One morning at MoDiP

I began working at MoDiP in early September and since then I have been on a fascinating journey into the world of plastics – who’d have thought? I, probably like the vast majority of people not employed in the plastics industry, have previously paid little attention to this ubiquitous and seemingly inert material that pervades our lives, but now I have a whole new perspective on it! 

I have come to appreciate plastic as something that has historical significance and has literally helped to mould and shape (pardon the pun) the world that we currently inhabit. What particularly tickled me today was when the MoDiP team gathered together to examine a bunch of goodies that had been kindly donated to us by a member of the Plastics Historical Society. It was like Christmas morning as we carefully removed each item from its protective bubble wrap cloak and examined it, touched it, exclaimed and discussed the pros and cons of injection moulding – the words geek central spring to mind! 
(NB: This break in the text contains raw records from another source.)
DFT results

When Cu4BaN2 (P-1, triclinic) (NM calculation) is calculated with DFT (r2SCAN), the enthalpy of formation is -0.14 eV per atom.
We ran DFT (r2SCAN) on Zn2MgSe3 (010) (Imm2, orthorhombic) and found that its surface energy is 0.42 J/m2.
When FeMn2NaO4 (Pmn21, orthorhombic) is calculated with r2SCAN+U, the E(trial's own order) − E(lowest order found, collinear or not) is 0.0 meV per magnetic atom, the frozen-geometry noncollinear (NCL) energy gain is 0.0 meV per magnetic atom, the stabilisation energy of non-collinear magnetic order with respect to the lowest-energy collinear order is 0.0 meV per magnetic atom, the energy gain of noncoplanar order over the lowest coplanar or collinear state is 0.0 meV per magnetic atom, the ΔE = E(FM) − E(lowest order, noncollinear included) is 197 meV per magnetic atom and the magnetization allowing for noncollinear spins is 0.55 T.
We ran DFT (r2SCAN) on HfRhAg3O5 (Cc, monoclinic) and found that its crystallographic density Dx is 8.17 g/cm³, its decomposition energy (negative if stable) is 50 meV/atom and its cohesive energy is 4.89 eV per atom.
When CaBeC2O6 (P-421m, tetragonal) is calculated with G0W0 with the Bethe-Salpeter equation (from r2SCAN) (remark: estimated for the indirect exciton, with the direct one at 6.33 eV), the calculated G0W0+BSE optical gap is 6.19 eV.
We ran DFT (r2SCAN) on Y5C3As (Pbam, orthorhombic) and found that its enthalpy of formation is -0.73 eV per atom.
When Y4Ge (I4/mmm, tetragonal) is calculated with DFT (r2SCAN), the net spin moment is 0.00 μB/atom.
We ran DFT-PBEsol on the (071) surface of Ti3Nb2Fe3Ru2Sb5 (Imm2) and found that its surface energy is 1.83 J/m2.
We ran r2SCAN+rVV10 on Ni3Cu2S4 (P321, trigonal) and found that its cell volume per atom is 14.1 Å^3/atom.
We ran r2SCAN+U on PtCuY2Ba2O8 (Pnma, orthorhombic) and found that its enthalpy of formation is -2.64 eV per atom.
When Be8SiC5 (I-4m2, tetragonal) is calculated with AFQMC on cohesion (with the RPA's size correction), the E_coh (AFQMC) is 5.28 eV per atom and the correlation share of E_coh is 28 %.
When Ga2MnSi3 (Cmmm, orthorhombic) is calculated with DFT (r2SCAN), the crystallographic density Dx is 4.30 g/cm³, the decomposition energy (negative if stable) is 77 meV/atom, the cohesive energy is 3.86 eV per atom and the Fermi-level density of states is 0.22 per eV per atom.
When GeWO4 (Pnna, orthorhombic) is calculated with hybrid DFT (HSE06), the calculated electronic band gap is 2.21 eV.
We ran r2SCAN+U on Tc2Ti3O10 (I41md, tetragonal) and found that its calculated Eg (direct) is 0.98 eV.
We ran r2SCAN+rVV10 on Mn3VHf2 (P63/mmc, hexagonal) and found that its enthalpy of formation is -0.20 eV per atom.
When CoVP (Pnma, orthorhombic) is calculated with DFT (r2SCAN), the Young modulus is 353 GPa.
When Sc4Ba3O9 (P63/m, hexagonal) is calculated with hybrid DFT (HSE06), the calculated Eg (direct) is 4.96 eV, the crystallographic density Dx is 5.25 g/cm³ and the decomposition energy (negative if stable) is 49 meV/atom.
We ran HSE06+D3 on MoNb2O7 (C2/c, monoclinic) and found that its enthalpy of formation is -2.40 eV per atom.
When Ga5NiSr2Si (Cmcm, orthorhombic) is calculated with DFT (r2SCAN), the enthalpy of formation is -0.48 eV per atom.
We ran B3LYP on WTl2O6 (P321, trigonal) and found that its net spin moment is 0.00 μB/atom.
We ran DFT (r2SCAN) on V2Cr3Si (P3m1) and found that its maximum local magnetic moment is 2.22 μB, its magnetization is 0.40 T and its modulus of the electron spin polarization P(EF) is 39 %.
When Cu3AsS4 (I-42m, tetragonal) is calculated with r2SCAN+rVV10, the calculated electronic band gap is 0.00 eV. When it is measured, the band gap is 1.2 eV.
We ran DFT (r2SCAN) on Ir2Ag2O5 (Pmm2, orthorhombic) and found that its net spin moment is 0.00 μB/atom.
When NbTa2O8 (Cmm2, orthorhombic) is calculated with DFT (r2SCAN), the cell volume per atom is 14.3 Å^3/atom.
We ran hybrid DFT (HSE06) on FeVS2 (C2/c) and found that its calculated Eg (direct) is 1.90 eV.
We ran DFT (r2SCAN) on NiW3 (Cmmm, orthorhombic) and found that its enthalpy of formation is 0.10 eV per atom.
When PtRh2Zr (P4/mmm, tetragonal) is calculated with DFT (r2SCAN), the cell volume per atom is 15.5 Å^3/atom.
We ran r2SCAN linear response on Os2MgO6 (P42/mnm, tetragonal) (transition: Néel) and found that its Néel temperature in the mean-field approximation (linear response) is 1100 K, its θCW (linear response) is -1148 K, its spin-wave bandwidth (linear response) is 304 meV and its magnon velocity from linear response is 110.0 km/s.
We ran DFT (r2SCAN) on RhMo4B4 (C2/m, monoclinic) and found that its enthalpy of formation is -0.47 eV per atom.
We ran PBEsol+U+V on CuCr2O4 (I41/amd) (element: Cu) and found that its average Hubbard interaction ⟨U⟩ by the linear-response (LR) method is 8.90 eV, its average intersite interaction V with the ligands from linear-response theory is 1.15 eV and its d-projected weight at the valence-band maximum (VBM) within PBEsol+U+V is 26 %.
We ran r2SCAN+U on WMn3O6 (Pc, monoclinic) and found that its cell volume per atom is 11.1 Å^3/atom. In experiments on WMn3O6 (R-3), the volume is 11.96 Å³/atom (diffraction).
We ran hybrid DFT (HSE06) on MgNb2O6 (P3) and found that its calculated electronic band gap is 4.57 eV. Measurements on MgNb2O6 (Pbcn) find an optical gap of 4.2 eV (single crystal, 15 K, optical absorption edge).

PBE+D3(BJ) predicts that BiBaSe2Br [I4mm] has a lowest optical phonon at the zone centre (negative if imaginary) of 17.80 cm⁻¹.
PET-OMAD-S (machine-learned potential) gives AgCs2SbI6 [P4/mmm] (remark: without LO-TO splitting) a top optical phonon of 118 cm⁻¹.
PBE predicts that BaCdOSe [Cmcm] (on the lattice of BaCoOSe) has a mean distance to the nearest neighbour of 2.425 Å and a mean distance from the Cd site to its 2 nearest neighbours of 2.183 Å.
WC gives intermetallic Ag2PdSn [P3m1] (remark: doubtful: it includes the strain energy of another functional's geometry) an energy of formation of 0.0 eV per atom.
PET-OMat-S+D3(BJ) (machine-learned potential) predicts that MnCs4As2Cl12 [R-3m] has a lowest optical phonon at the zone centre (negative if imaginary) of 36.46 cm⁻¹.
PET-OMat-S (machine-learned potential) predicts that TaInN2O [C2/m] (12 GPa) has a volume of 12 Å³ per atom.
PBEsol+D3 gives trigonal Te a bulk modulus of 49 GPa. In the lab, it shows a bulk modulus of 19 GPa.
PBE predicts that cubic ZrBaO3 has an energy of formation of -3.3 eV per atom. In experiments on ZrBaO3 (Pm-3m), the formation enthalpy is -1780 kJ/mol (298 K, Barin's thermochemical tables).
Simulation summary

Calculations on langasite Ba3Fe3O14Si2Ta with HSE06 yield a formation energy of -2.69 eV/atom.

With r2SCAN, we obtain for Ga8RuSc2 in P4/mmm a formation energy of -0.49 eV/atom.

With r²SCAN+rVV10, we obtain for Ag2AlGaS4 in I-4 a formation energy of -0.76 eV/atom.

With r2SCAN, we obtain for NTi2Zr in Cmmm a formation energy of -1.10 eV/atom.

Computed values

* C$_{12}$H$_{6}$O$_{2}$Br$_{4}$ in C2, monoclinic: r2SCAN+rVV10 avg. Bader vol. (C) 9.8 Å3, avg. Bader vol. (H) 5.3 Å3, avg. Bader vol. (O) 15.9 Å3, avg. Bader vol. (Br) 33.9 Å3
* Y8PtAs3Te4 in R-3m: r2SCAN+rVV10 magnetic moment per atom 0.10 Bohr magnetons per atom
* C22H30O6S2 in P-1: r2SCAN+rVV10 energy above the ground-state hull 197 meV atom⁻¹, cohesive energy E$_{c}$ 4.60 eV/atom, volumetric mass density 1.44 g/cm3
* Ag1 Al2 La2 in C2/m, monoclinic: r²SCAN n(La 5d) per atom summed over filled states 2.2, normalized first moment of the occupied La 5d projected density of states about E$_{F}$ -1.61 eV, n(La 4f) per atom summed over filled states 0.1, normalized first moment of the occupied La 4f projected density of states about E$_{F}$ -1.11 eV, n(Ag 4d) per atom summed over filled states 9.7, normalized first moment of the occupied Ag 4d projected density of states about E$_{F}$ -5.18 eV
* Al4 Sc3 in Immm, orthorhombic: r²SCAN smallest aluminum–aluminum separation d$_{min}$ 2.56 Å, minimum Sc–Al interatomic distance 2.94 Å
* TiAuZn2 in F-43m: r²SCAN DOS at E$_{F}$ with SOC 0.45 per eV per atom
* Sn3As4 in C2/m: r2SCAN+rVV10 mean imaginary dielectric constant ε₂ due to interband transitions at wavelengths of 800 to 2500 nm 24
* LaSbSe in Imm2: r2SCAN+rVV10 smallest antimony–antimony separation d$_{min}$ 2.96 Å, minimum La–Se interatomic distance 3.06 Å
* BiCuIO6 in C2/c: r²SCAN electron effective mass m$_{e}$* along the b direction 5.3 m₀, electron effective mass perpendicular to the bc plane 5.9 m₀, m$_{e}$*[001] 15 m₀
* orthorhombic perovskite NaCoF$_{3}$: HSE largest unsigned sphere-projected magnetic moment among cobalt sites 2.65 μB; vs experiment: ordered moment = 2.89 μB (for Co, 4 K, powder neutron diffraction)
* Br3 Cr1 Rb1 in P$\bar{1}$, triclinic: r2SCAN+U+rVV10 hole effective mass at 7° from the b axis 3.6 m₀, hole eff. mass (6° from ab-plane normal) 5.7 m₀, m$_{h}$* (4° from a) 26 m₀
* La5 Mg1 Sc2 in I4mm, tetragonal: r²SCAN resistivity–mean free path product along the worst axis 24.5 ×10⁻¹⁶ Ω m²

There was a whole range of items including speckled egg cups, fancy pomanders and combs made of Xylonite. There were salt and pepper pots in red and green, shaped like tulips and miniature boxes containing needles and matches – we spent ages commenting on which type of plastic each item was made from and looking for the tell-tale signs that it had been injection moulded. 

Some of the items dated back to the 1940s and it was interesting to note what was considered aesthetically pleasing then as opposed to now. Ultimately after an hour or so of examination and discussion we decided to keep everything that we had seen for our Collection. This is not always the case, as we have to be quite discerning. For example, if we already have a similar item in the Collection or the new object does not teach us anything new then sadly we have to return it to its original home. 

Acquiring items is not something we take lightly, as there is already more than 12,500 items in the MoDiP Collection and each item has to be given an accession number and then catalogued and photographed. It also has to be carefully and lovingly packaged away – so space is a consideration too! However, we always try to keep in mind the historical significance of objects and the purpose that they may have served at some point in time. There really is some leverage in the saying Plastic Fantastic!